• **WHAT YOU SHOULD DO**
Take every line from the entries below that includes the word "plane" and copy it.

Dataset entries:
Relaxed structures: Cd3HgTe4

Biaxial strain was applied to Cd3HgTe4 in the (100) plane. Positive strain is tensile. Indices refer to the conventional cell of the ordered crystal (Cm). On the cubic axes of the simpler crystal in which Cd and Hg aren't told apart, (100) is of the type {111}. The atoms and the rest of the lattice relaxed, so that the only stress is the imposed one.

Cd3HgTe4 (Cm), relaxed in PBEsol (VASP):
{"group": "Cm", "cell": {"a": 15.233, "b": 4.6, "c": 7.957, "beta": 100.07}, "sites": [["Cd", "2a", 0.2501, 0, 0.7499], ["Cd", "2a", 0.2503, 0.5, 0.2501], ["Cd", "2a", 0.4998, 0, 0.5003], ["Hg", "2a", 0.4999, 0.5, 0.0001], ["Te", "2a", 0.0625, 0, 0.6868], ["Te", "2a", 0.0629, 0.5, 0.1884], ["Te", "2a", 0.312, 0.5, 0.9371], ["Te", "2a", 0.3124, 0, 0.4374]]}

Cd3HgTe4 (Cm), -1% biaxial strain in the (100) plane, relaxed in PBEsol (VASP):
{"group": "Cm", "cell": {"a": 15.353, "b": 4.554, "c": 7.877, "beta": 99.89}, "sites": [["Cd", "2a", 0.0012, 0.5, 0.5], ["Cd", "2a", 0.2506, 0, 0.7503], ["Cd", "2a", 0.2508, 0.5, 0.2504], ["Hg", "2a", 0.0009, 0, 0.0003], ["Te", "2a", 0.1867, 0.5, 0.5623], ["Te", "2a", 0.187, 0, 0.0626], ["Te", "2a", 0.4362, 0, 0.811], ["Te", "2a", 0.4365, 0.5, 0.3131]]}

Cd3HgTe4 (Cm), +1% biaxial strain in the (100) plane, relaxed in PBEsol (VASP):
{"group": "Cm", "cell": {"a": 15.116, "b": 4.646, "c": 8.036, "beta": 100.25}, "sites": [["Cd", "2a", 0.0008, 0.5, 0.5006], ["Cd", "2a", 0.251, 0, 0.7501], ["Cd", "2a", 0.2512, 0.5, 0.2504], ["Hg", "2a", 0.0008, 0, 0.0005], ["Te", "2a", 0.0616, 0, 0.6866], ["Te", "2a", 0.062, 0.5, 0.188], ["Te", "2a", 0.311, 0.5, 0.9367], ["Te", "2a", 0.3116, 0, 0.4371]]}

Cd3HgTe4 (Cm), +2% biaxial strain in the (100) plane, relaxed in PBEsol (VASP):
{"group": "Cm", "cell": {"a": 15.001, "b": 4.692, "c": 8.116, "beta": 100.43}, "sites": [["Cd", "2a", 0.0018, 0.5, 0.5009], ["Cd", "2a", 0.2518, 0, 0.7503], ["Cd", "2a", 0.2521, 0.5, 0.2507], ["Hg", "2a", 0.0017, 0, 0.0008], ["Te", "2a", 0.0607, 0, 0.6865], ["Te", "2a", 0.0611, 0.5, 0.1876], ["Te", "2a", 0.31, 0.5, 0.9364], ["Te", "2a", 0.3107, 0, 0.4368]]}

Cd3HgTe4 (Cm), +2% biaxial strain in the (100) plane, other dimensions held, relaxed in PBEsol (VASP):
{"group": "Cm", "cell": {"a": 15.242, "b": 4.692, "c": 8.116, "beta": 100.27}, "sites": [["Cd", "2a", 0.0009, 0.5, 0.5006], ["Cd", "2a", 0.2509, 0, 0.7501], ["Cd", "2a", 0.2512, 0.5, 0.2504], ["Hg", "2a", 0.0007, 0, 0.0005], ["Te", "2a", 0.0616, 0, 0.6867], ["Te", "2a", 0.062, 0.5, 0.1878], ["Te", "2a", 0.311, 0.5, 0.9368], ["Te", "2a", 0.3116, 0, 0.4371]]}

• **SOLUTION TO THIS EXERCISE**
Biaxial strain was applied to Cd3HgTe4 in the (100) plane. Positive strain is tensile. Indices refer to the conventional cell of the ordered crystal (Cm). On the cubic axes of the simpler crystal in which Cd and Hg aren't told apart, (100) is of the type {111}. The atoms and the rest of the lattice relaxed, so that the only stress is the imposed one.
Cd3HgTe4 (Cm), -1% biaxial strain in the (100) plane, relaxed in PBEsol (VASP):
Cd3HgTe4 (Cm), +1% biaxial strain in the (100) plane, relaxed in PBEsol (VASP):
Cd3HgTe4 (Cm), +2% biaxial strain in the (100) plane, relaxed in PBEsol (VASP):
Cd3HgTe4 (Cm), +2% biaxial strain in the (100) plane, other dimensions held, relaxed in PBEsol (VASP):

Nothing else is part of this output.